Freeport Arts

Grant awarded to Freeport’s Luis Cordero

Posted

Long Island Traditions is pleased to announce Luis Cordero has received a New York State Council for the Arts Apprenticeship Grant, which is a highly competitive award.

The NYSCA Apprenticeship Program seeks to safeguard and revitalize the folk arts and cultural heritage of communities. Through year-long apprenticeships, the grant receives funding from the state legislature to support folk arts practitioners and their mentees to preserve and bolster traditional cultural expressions. Previous grantees sponsored by Long Island Traditions include Theo Torres, a Peruvian composer, musician, and teacher fluent in many musical styles.

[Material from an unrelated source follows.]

Calculated properties

Within r2SCAN + spin-orbit coupling, p-type transport in Ba₂SeO₅ (I4mm, tetragonal) (remark: The holes are so heavy that they may hop rather than move in bands, which the calculation assumes) is found to have a thermopower S with 1e+18 carriers/cm³ at 600 K of 799 uV/K, a thermopower S with 1e+19 carriers/cm³ at 600 K of 601 uV/K, a thermopower S with 1e+20 carriers/cm³ at 600 K of 403 uV/K and a thermopower S with 1e+21 carriers/cm³ at 600 K of 207 uV/K.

 Cordero is a multitalented musician based in Freeport. Originally from Tenares in the Dominican Republic, Cordero moved to Santo Domingo, where he formed his first band. He then moved to New York in 1978, and has been recording his own unique music since 1987. He has written over 300 songs, many of them humorous, romantic, and topical. He has performed in churches, nightclubs, and other venues, and became a popular musician in the local scene.

 With this grant, Luis Cordero will mentor his son, Edy Cordero, his daughter, Rosa Reyes, and her husband, Felix Reyes in the Dominican traditions of bachata and merengue.

 Bachata is traditionally a highly poetic, narrative ballad song form, usually accompanied by a steel-stringed guitar. Merengue comes from the rural, northern valley region around the city of Santiago, called the Cibao. The style typically consists of stringed instruments like guitar, tres, or cuatro as well as the güira scraper and the two-headed tambora drum. Luis taught himself these styles from a young age.

 “Since I was very young, I have always loved music,” he says, “I would always hear my father singing and those songs stuck in my head. I would learn them and sing them from the time I was very young. Later, when I began to grow up, I bought a guitar and I learned to play on my own. I would go to where the great musicians were playing. I didn't go to dance. I only went to watch how they played and to learn what they did, to ask them questions. And little by little, I learned.”

 Luis plays bachata and merengue with his group, Los Amigos del Amargue, alongside his children Edy Cordero and Rosa Reyes, and Rosa’s husband, Felix Reyes. The family members and mentees will focus on their roles within bachata and merengue for the NYSCA grant. Edy, who has performed with his family for over 30 years, will focus on tambora drum and composition. Rosa, who has also performed with her father since she was young, will focus on composition, dance performance characteristics of each music form, and hand-held percussion instruments such as congas and maracas. Felix will focus on the tambora drum, which he has played for over 25 years, and the requinto, an instrument similar to the guitar. All these instruments are important to bachata and merengue.

 All the apprentices will learn how to compose a song based on their observations of life in the Dominican Republic today. Over the year, Edy, Rosa, and Felix will learn Luis’s songwriting style and the origins of bachata and merengue. They will explore original bachata and merengue compositions by Luis, and compose a song about the Dominican Republic today. The apprenticeship will culminate in a final performance at a local cultural site.